Impacts of integrated nutrient management on methane emission, global warming potential and carbon storage capacity in rice grown in a northeast India soil.

Rice soil is a source of emission of two major greenhouse gases (methane (CH4) and nitrous oxide (N2O)) and a sink of carbon dioxide (CO2). The effect of inorganic fertilizers in combination with various organics (cow dung, green manure (Sesbania aculeata) Azolla compost, rice husk) on CH4 emission, global warming potential, and soil carbon storage along with crop productivity were studied at university farm under field conditions.

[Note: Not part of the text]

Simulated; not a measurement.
{"formula": "Ti3NbMn2", "space_group": "P4/mmm", "property": "plasma frequency and Fermi velocity", "method": {"name": "r²SCAN", "program": "The DFT code and BoltzTraP2 26.3.1", "known_error": "In our tests on 28 metals, its plasma frequencies missed the measured ones by 13% in the median and were mostly too high, most of all in the magnets Fe and FeSn, at 1.7 and 2.6 times the measured."}, "notes": ["BoltzTraP2 interpolated the bands from 225 irreducible k-points. The sums over the Fermi surface are at 300 K, without spin–orbit coupling. The plasma frequency is Drude's, unscreened. All electrons are taken to have one mean free path λ, which isn't calculated. Correlations that make electrons heavier are left out.", "These are the figures of the magnetic order that is given, and can change much with that order.", "The remaining notes are on the crystal's structure and ground state.", "r²SCAN can give a metal moments that are too large, or that the real one lacks, and can choose the wrong order."], "caution": "The crystal's structure or ground state is in some doubt; see the notes after the results.", "structure": {"cell": {"a": 3.001, "c": 9.859}, "sites": [["Ti", "1a", 0, 0, 0], ["Ti", "2g", 0, 0, 0.2981], ["Nb", "1d", 0.5, 0.5, 0.5], ["Mn", "2h", 0.5, 0.5, 0.1541]], "relaxed_in": "r²SCAN", "starting_structure": "a calculated one from the Alexandria database"}, "values": {"plasma_frequency_eV": 4.87, "rms_fermi_velocity_1e5_m_per_s": 3.87, "resistivity_times_mean_free_path_1e-16_ohm_m2": 8.62, "lowest_plasma_frequency_eV": 3.17, "highest_plasma_frequency_eV": 5.52, "resistivity_times_mean_free_path_along_best_axis_1e-16_ohm_m2": 6.73, "resistivity_times_mean_free_path_along_worst_axis_1e-16_ohm_m2": 19.7, "spin_polarisation_of_current_percent": -12}, "ground_state": {"method": "r²SCAN", "program": "dft", "energy_above_hull_meV_per_atom": 36, "magnetic_order": "ferrimagnetic", "kind_of_order_is_decided_in_this_method": false}, "notes_on_the_results": {"notes": ["The plasma frequency is 5.52 eV in the ab plane and 3.17 along c, with a root mean square of 4.87.", "The resistivity times λ is 6.73 × 10⁻¹⁶ Ω m² in the ab plane and 19.7 along c, with a harmonic mean of 8.62.", "The mean plasma frequency is 3.22 eV for the majority spin and 3.64 eV for the minority spin, which add in squares. In these sums the two spins have 0.25 and 0.65 states per eV and atom, with root-mean-square velocities of 4.89 and 3.41 × 10⁵ m/s. With one relaxation time, the current's spin polarisation is 12%, in favour of the minority spin.", "The remaining notes are on the crystal's structure and ground state.", "The magnetic order is undecided, since the lowest states are too close to rank with confidence."]}, "run_times": {"this_property": ["r²SCAN single point with band energies (6 atoms, 972 k-points, bands at 90 k-points, spin-polarised): 27 s on 4 vCPUs (AMD EPYC).", "r²SCAN single point with band energies, 2 runs (6 atoms, 972 k-points, spin-polarised): 14 s (bands at 225 k-points) and 16 s (bands at 320 k-points) on 16 vCPUs (AMD EPYC).", "BoltzTraP2, band interpolation and Boltzmann transport, 2 runs (6 atoms, 14 bands): 9 s (90 irreducible k-points) and 11 s (225 irreducible k-points) on 4 vCPUs (AMD EPYC).", "Together these used 11 vCPU-minutes."]}}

The experiment was conducted in a randomized block design for 2 years in a monsoon rice (cv. Ranjit) ecosystem (June-November, 2014 and 2015). Combined application of inorganic (NPK) with Sesbania aculeata resulted in high global warming potential (GWP) of 887.4 kg CO2 ha-1 and low GWP of 540.6 kg CO2 ha-1 was recorded from inorganic fertilizer applied field. Irrespective of the type of organic amendments, flag leaf photosynthesis of the rice crop increased over NPK application (control). There was an increase in CH4 emission from the organic amended fields compared to NPK alone. The combined application of NPK and Azolla compost was effective in the buildup of soil carbon (16.93 g kg-1) and capacity of soil carbon storage (28.1 Mg C ha-1) with high carbon efficiency ratio (16.9). Azolla compost application along with NPK recorded 15.66% higher CH4 emission with 27.43% yield increment over control. Azolla compost application significantly enhanced carbon storage of soil and improved the yielding ability of grain (6.55 Mg ha-1) over other treatments.